Greek Rich List News
Betting that oil won’t tank
The Wall Street adage says it’s best to invest when there’s blood in the streets. For Peter Georgiopoulos (profiled in Greek Rich List US Section), that means buying when there’s oil in the water. As oil continues to gush into the Gulf of Mexico, Mr. Georgiopoulos, the most successful U.S. shipping entrepreneur to come along in decades, is making what on the surface seems to be a spectacularly contrarian bet: buying every tanker he can get his hands on.
Earlier this month, he spent $620 million to snap up seven tankers for his General Maritime Corp., including five of what the shipping set understatedly calls “very large crude carriers”— the kind that can hold 2 million barrels.
The move comes as oil drillers and shippers face tougher regulations and higher costs. Adding to the risks, Mr. Georgiopoulos’ deal expands the size of General Maritime’s fleet by more than 50% just when a flood of new tankers is expected to hit the market. New supply could cause shipping prices to crash and swamp the heavily indebted company.
He’s an optimist
Unsurprisingly, Mr. Georgiopoulos doesn’t see things in such a gloomy light. The plainspoken Bronx native—who once dismissed an English speechwriter for seasoning his speeches with such posh words as whilst—insists that now is the time to strike. He argues that ships are attractively priced after their values fell by half last year, and he sees evidence of economic recovery taking hold.
“I’m feeling confident,” he proclaimed at an industry conference last week. “I’m feeling things are getting better here in the States. And I think we’ll all be dead before there’s a collapse in China.”
The 49-year-old former Wall Street banker has shown a spectacular sense of timing in the past. When oil prices were hovering at $10 a barrel back in 1997, and the shipping business had tanked, Mr. Georgiopoulos started General Maritime and turned it into the fourth-largest publicly traded shipping company, with $67 million in operating income last year on $350 million in revenue.
He built the company by stocking up on ships at depressed prices and selling many of them near the top of the market in 2005 and 2006. In less than a decade, he had translated the $80 million in capital he used to start his enterprise into $1.4 billion in dividends and share buybacks.
“He’s got a great sense of the deal,” says Peter Shaerf, a General Maritime board member and managing director of investment bank AMA Capital Partners.
Mr. Georgiopoulos declined to be interviewed for this article— begging off, he says, because his bankers at Goldman Sachs didn’t want him to talk to the press. But some investors seem to fear that this deal-master’s touch has eluded him in his latest bidding for oil tankers. Amid a general slump in shipping stocks, General Maritime shares have been especially dismal, falling about 75% in the past two years to $6.50 apiece.
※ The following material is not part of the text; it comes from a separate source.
"volume_above_measured_percent": 1.1, "vCPU_hours": 0.2, "longest_run": "Our DFT code, r²SCAN+D4 single point (8 atoms, 672 k-points): 29 s on 4 vCPUs (Intel Xeon)"}, {"method": "r²SCAN+rVV10", "program": "our DFT code", "values": {"formation energy": -0.474, "cohesive energy": 5.57}, "minus_measured": {"formation energy": -0.004, "cohesive energy": 0.24}, "volume_above_measured_percent": 0.9, "vCPU_hours": 0.22, "longest_run": "Our DFT code, r²SCAN+rVV10 relaxation (8 atoms, 300 k-points, 6 steps): 19 s on 16 vCPUs (Intel Xeon)"}, {"method": "r²SCAN-L", "program": "VASP 6.6.1", "notes": ["In our tests this functional took one or more elements, which it isn't run on, to energies that seem too low by over 0.1 eV per atom. A compound could do the same."], "values": {"formation energy": -0.411}, "minus_measured": {"formation energy": 0.059}, "volume_above_measured_percent": 4.5}, {"method": "SCAN", "program": "VASP 6.6.1", "notes": ["Its formation energy is from fcc Pt (space group Fm-3m, ferromagnetic in SCAN, unlike the real metal) and Ge (space group Fd-3m)."], "values": {"formation energy": -0.608}, "minus_measured": {"formation energy": -0.138}, "volume_above_measured_percent": -0.3}, {"method": "r²SCAN+rVV10, corrected for spin–orbit coupling", "program": "our DFT code", "structure_from": "r²SCAN+rVV10", "spin_orbit_shift_from": {"formation energy": "r²SCAN+rVV10+SOC in our DFT code", "cohesive energy": "r²SCAN+rVV10+SOC in our DFT code"}, "values": {"formation energy": -0.442}, "minus_measured": {"formation energy": 0.028}, "vCPU_hours": 0.14, "longest_run": "Our DFT code, r²SCAN+rVV10+SOC single point with density of states (8 atoms, 160 k-points, 1,280-point k-mesh for the density of states): 32 s on 16 vCPUs (Intel Xeon)"}, {"method": "r²SCAN, corrected for spin–orbit coupling", "program": "our DFT code", "structure_from": "r²SCAN", "spin_orbit_shift_from": {"formation energy": "r²SCAN+SOC in our DFT code", "cohesive energy": "r²SCAN+SOC in our DFT code"}, "values": {"formation energy": -0.438}, "minus_measured": {"formation energy": 0.032}, "vCPU_hours": 0.11, "longest_run": "Our DFT code, r²SCAN+SOC single point with density of states (8 atoms, 160 k-points, 1,280-point k-mesh for the density of states): 25 s on 16 vCPUs (AMD EPYC)"}], "hybrid functionals": [{"method": "B3LYP", "program": "our DFT code", "values": {"formation energy": -0.478}, "minus_measured": {"formation energy": -0.008}, "volume_above_measured_percent": 7.8, "vCPU_hours": 4.2, "longest_run": "Our DFT code, B3LYP relaxation (8 atoms, 108 k-points, 9 steps): 8.9 min on 16 vCPUs (AMD EPYC)", "notes_on_the_results": {"notes": ["Its formation energy is from fcc Pt (space group Fm-3m, ferromagnetic in the lowest state that our search found in B3LYP, unlike the real metal) and Ge (space group Fd-3m)."]}}, {"method": "HSE06", "program": "our DFT code", "notes": ["Its formation energy is from fcc Pt (space group Fm-3m, ferromagnetic in the lowest state that our search found in HSE06, unlike the real metal; the moments lower it by about 40 meV per atom) and Ge (space group Fd-3m)."], "values": {"formation energy": -0.581}, "minus_measured": {"formation energy": -0.111}, "volume_above_measured_percent": 1.2, "vCPU_hours": 3.1, "longest_run": "Our DFT code, HSE06 single point (8 atoms, 108 k-points, spin-polarised): 5.6 min on 16 vCPUs (Intel Xeon)"}, {"method": "HSE06", "program": "VASP 6.6.1", "notes": ["Its formation energy is from fcc Pt (space group Fm-3m, ferromagnetic in the lowest state that our search found in HSE06, unlike the real metal; the moments lower it by about 40 meV per atom) and Ge (space group Fd-3m)."], "values": {"formation energy": -0.568}, "minus_measured": {"formation energy": -0.098}, "volume_above_measured_percent": 0.9}, {"method": "HSE06+D3", "program": "our DFT code", "values": {"formation energy": -0.607}, "minus_measured": {"formation energy": -0.137}, "volume_above_measured_percent": -3.0, "vCPU_hours": 3.6, "longest_run": "Our DFT code, HSE06+D3 relaxation (8 atoms, 108 k-points, 7 steps): 7.3 min on 16 vCPUs (Intel Xeon)", "notes_on_the_results": {"notes": ["Its formation energy is from fcc Pt (space group Fm-3m, ferromagnetic in the lowest state that our search found in HSE06+D3, unlike the real metal; the moments lower it by about 40 meV per atom) and Ge (space group Fd-3m)."]}}, {"method": "HSEsol", "program": "our DFT code", "values": {"formation energy": -0.605}, "minus_measured": {"formation energy": -0.135}, "volume_above_measured_percent": -1.3, "vCPU_hours": 4.1, "longest_run": "Our DFT code, HSEsol single point (8 atoms, 108 k-points, spin-polarised): 6.7 min on 16 vCPUs (Intel Xeon)", "notes_on_the_results": {"notes": ["Its formation energy is from fcc Pt (space group Fm-3m, ferromagnetic in the lowest state that our search found in HSEsol, unlike the real metal) and Ge (space group Fd-3m)."]}}, {"method": "r²SCAN0", "program": "our DFT code", "values": {}, "minus_measured": {}, "volume_above_measured_percent": -0.5, "vCPU_hours": 3.1, "longest_run": "Our DFT code, r²SCAN0 relaxation (8 atoms, 108 k-points, 6 steps): 3.3 min on 16 vCPUs (AMD EPYC)"}, {"method": "r²SCANh", "program": "our DFT code", "values": {"formation energy": -0.524}, "minus_measured": {"formation energy": -0.054}, "volume_above_measured_percent": 1.1, "vCPU_hours": 3.3, "longest_run": "Our DFT code, r²SCANh relaxation (8 atoms, 108 k-points, 7 steps): 6.3 min on 16 vCPUs (Intel Xeon)", "notes_on_the_results": {"notes": ["Its formation energy is from fcc Pt (space group Fm-3m, ferromagnetic in the lowest state that our search found in r²SCANh, unlike the real metal) and Ge (space group Fd-3m)."]}}, {"method": "HSE06, corrected for spin–orbit coupling", "program": "our DFT code", "structure_from": "HSE06", "spin_orbit_shift_from": {"formation energy": "r²SCAN+SOC in our DFT code"}, "notes": ["Its formation energy is from fcc Pt (space group Fm-3m, ferromagnetic in the lowest state that our search found in HSE06, unlike the real metal; the moments lower it by about 40 meV per atom) and Ge (space group Fd-3m)."], "values": {"formation energy": -0.548}, "minus_measured": {"formation energy": -0.078}, "vCPU_hours": 0.098, "longest_run": "Our DFT code, r²SCAN+SOC single point with density of states (8 atoms, 160 k-points, 1,280-point k-mesh for the density of states): 22 s on 16 vCPUs (AMD EPYC)"}], "the RPA": [{"method": "RPA", "program": "VASP 6.6.1", "structure_from": "r²SCAN", "uncertainty_of_the_calculation": {"formation energy": 0.03,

Nervous bankers would only lend the company enough money to cover 60% of the cost of its new tankers, forcing Mr. Georgiopoulos to raise most of the balance by selling $196 million worth of stock last week, which diluted existing shareholders’ stakes by nearly 50%.
Getting that painful deal done apparently took all of Mr. Georgiopoulos’ dealmaking skills, as he reminded investors of the many good times they shared in more prosperous days.“Look, we started with $80 million, we gave you $1.4 billion,” he says he told investors. “Give us another $200 million back.”
Even with the money, General Maritime has little margin for error. It carries $1 billion in debt and only $15.9 million of unrestricted cash, and it has pledged just about all of its assets as collateral, according to Standard & Poor’s.
Changing world
That financial burden could be manageable in ordinary times, but the Gulf disaster may be a gamechanger once an angry Congress and embarrassed regulators finish with the oil business.
“Our world is changing,” Morten Arntzen, CEO of Manhattan- based Overseas Shipholding Group, warned at a conference last week. “We will get unlimited liability as an industry, and I’m not sure anyone knows what that means yet except we all know that it’s going to cost us all more.”
The other issue lies in the flood of new ships about to hit the waves. Shipyards are scheduled to complete construction of enough new huge tankers to increase the size of the world’s fleet by nearly 30% next year. Whether the new capacity will be delayed or even canceled is a topic of huge debate within the industry.
Their arrival could trigger a “2009-type depression” in shipping rates, Sterne Agee & Leach analyst Salvatore Vitale warned in a recent client report. Rates on the very largest oil tankers last year collapsed to as little as $20,000 a day from their high of $145,000 in 2008. “If the 2011 official supply picture becomes reality,” Mr.Vitale advises, “run for the hills.”